Marc,

I didn't mean to offend anyone.  I honestly was trying to help.  Some
other newbie could run into the same problem some time.  I posted this
for their benefit.  That is all.  I thought it might help deflect
questions from gurus and developers who have better things to do.

As I stated, this happened from the install.  I didn't change it.  Not
only did it happen, but it happened 3 times.  I installed 3.6, and it
did it.  I got a new hard drive, and did a complete reinstall, it did it
again, then when I upgraded to 3.7, it still had the perms of 600.

I assure you, never once did the command "chmod" ever escape my
fingertips until after these problems arose (and that was to fix them). 
The system was pristine, I updated as per the docs to the stable branch
(each time), and installed KDE components (and whatever their
dependencies were) using pkg_add.  And that is it.  Nothing more. 

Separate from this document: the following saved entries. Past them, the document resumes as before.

Triclinic Ga4Al2PSb2As3 from first principles

Ga4Al2PSb2As3 was modelled from Ga4Al2PAs5 (R3; itself made from GaAs by substitution) by replacing 40% of the As by Sb in an ordered pattern.

How was it computed?
HSE06: hybrid DFT (VASP), gave the structure
r2SCAN: meta-GGA DFT (VASP), relaxed for itself

Computing times, on virtual CPUs of a shared Intel Xeon server
Method | k-points | One run
HSE06 (VASP) | 3×3×3 | 21 min on 16 CPUs
r2SCAN (VASP) | 5×5×5 | 4.1 min on 8 CPUs
TASK (VASP) | 5×5×5 | 8.2 min on 4 CPUs
HSE12s (VASP) | 3×3×3 | 11 min on 16 CPUs
One run is the wall time to compute the 12-atom cell from scratch, at fixed geometry with those k-points, plus any analysis of its bands, orbitals and charges, which differs between methods. Semilocal runs correct the energies, forces and stresses of HSE06 (VASP) for a coarse k-mesh, and a single run's time leaves them out.

Spin-orbit coupling is left out of the properties listed below, though the crystal holds Sb. The formation energy's elemental references include orthorhombic P. The HSE06 k-mesh is coarse, which can put its gap about 0.05 eV off.

Where are the atoms?
The crystal is triclinic (P1). Its primitive cell in extended XYZ format, in Å:
12
Lattice="3.5305 2.0349 6.7245 -3.5481 2.0325 6.7345 -0.0109 -4.0947 6.7378" pbc="T T T"
Al 0.112 -0.01 16.869
Al -0.05 -0.145 3.431
P -0.045 0.009 7.542
Ga 1.219 -1.897 6.772
Ga -0.084 0.067 9.96
Ga 1.002 2.022 6.803
Ga -2.278 -0.119 6.67
Sb 1.139 -2.041 10.93
Sb 0 -0.017 0.816
As 1.161 1.981 10.906
As -0.003 0.02 14.374
As -2.324 -0.012 11

What is known of its stability?
At 0 K, the machine-learned potential PET-OMat-S finds no imaginary vibration at the zone centre. Its HSE06 energy of mixing from Ga4Al2PAs5 and Ga4Al2PSb5 in the R3 structure is +14 meV/atom.

What does the calculation predict?
Property | Method and value
Band gap (eV) | HSE06 gives 1.26, r2SCAN gives 0.91
Formation energy (eV/atom) | HSE06 gives −0.403, r2SCAN gives −0.389
Volume per atom (Å³) | HSE06 gives 24.34, r2SCAN gives 24.28

In HSE06 the gap is direct; the valence edge is mainly Sb p and As p. PBEsol in the program VASP disagrees on the band gap, giving 0.49 eV. Local-orbital PBEsol+D3(BJ) in the program GPAW disagrees on the band gap, giving 0.50 eV.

In the entire /usr/lib/ directory, libcrypto was the only library with
the mode of 600.  In the /dev/ directory, apm was the only file with the
mode 600.  So, it is strange.  I certainly didn't single these files out
and change perms on them.  But, it is possible that I might have done
something different than most... maybe it is that I ran KDE as root
before I ran it as my user... I don't know.  But even if I screwed up
(which I don't see how, but I know I'm not perfect), I thought I should
post the solution for the benefit of the community.

I'm sorry if I upset anyone.  I meant no offense.


Chris




Marc Espie wrote:

>On Sun, Sep 25, 2005 at 04:01:43PM -0400, Chris wrote:
>  
>
>>Hello.
>>
>>I found another issue with KDE in OBSD.  It was there in 3.6, and
>>persisted in 3.7 when I upgraded. 
>>
>>My battery monitor would show in the lower right hand corner in the
>>kpanel (kicker) as root -- but  not as another user.  When I went to
>>kcontrol and clicked on Power Control:Laptop Battery, the application
>>would crash.  No errors.
>>
>>I looked at /dev/apm* and the perms were set to 600 on my apm and apmctl
>>(and their symbolic links).  I changed them to 666, and now everything
>>works swimmingly.
>>
>>Just wanted to post incase anyone else pulls their hair out over this. 
>>It is frustrating to use a laptop and not know how much time you have
>>left before it bombs-out!  :)
>>    
>>
>
>Look, it's not REALLY interesting for us to find out that a large part
>of the system does not work if you do weird things to modes all over
>the place.
>
>Now, what's really interesting for YOU is to figure out how you managed
>to make such a fuck-up of a (claimed) `normal' installation of OpenBSD
>3.7.
>
>My MAKEDEV shows apm and apmctl at 644.
>
>How did you end up with 600 ?
>
>How did you end up with a fucked-up libcrypto.so.* ?
>
>You need to figure THAT out. Either you did something really stupid at some
>point, or you've got some MAJOR TROUBLE on your system.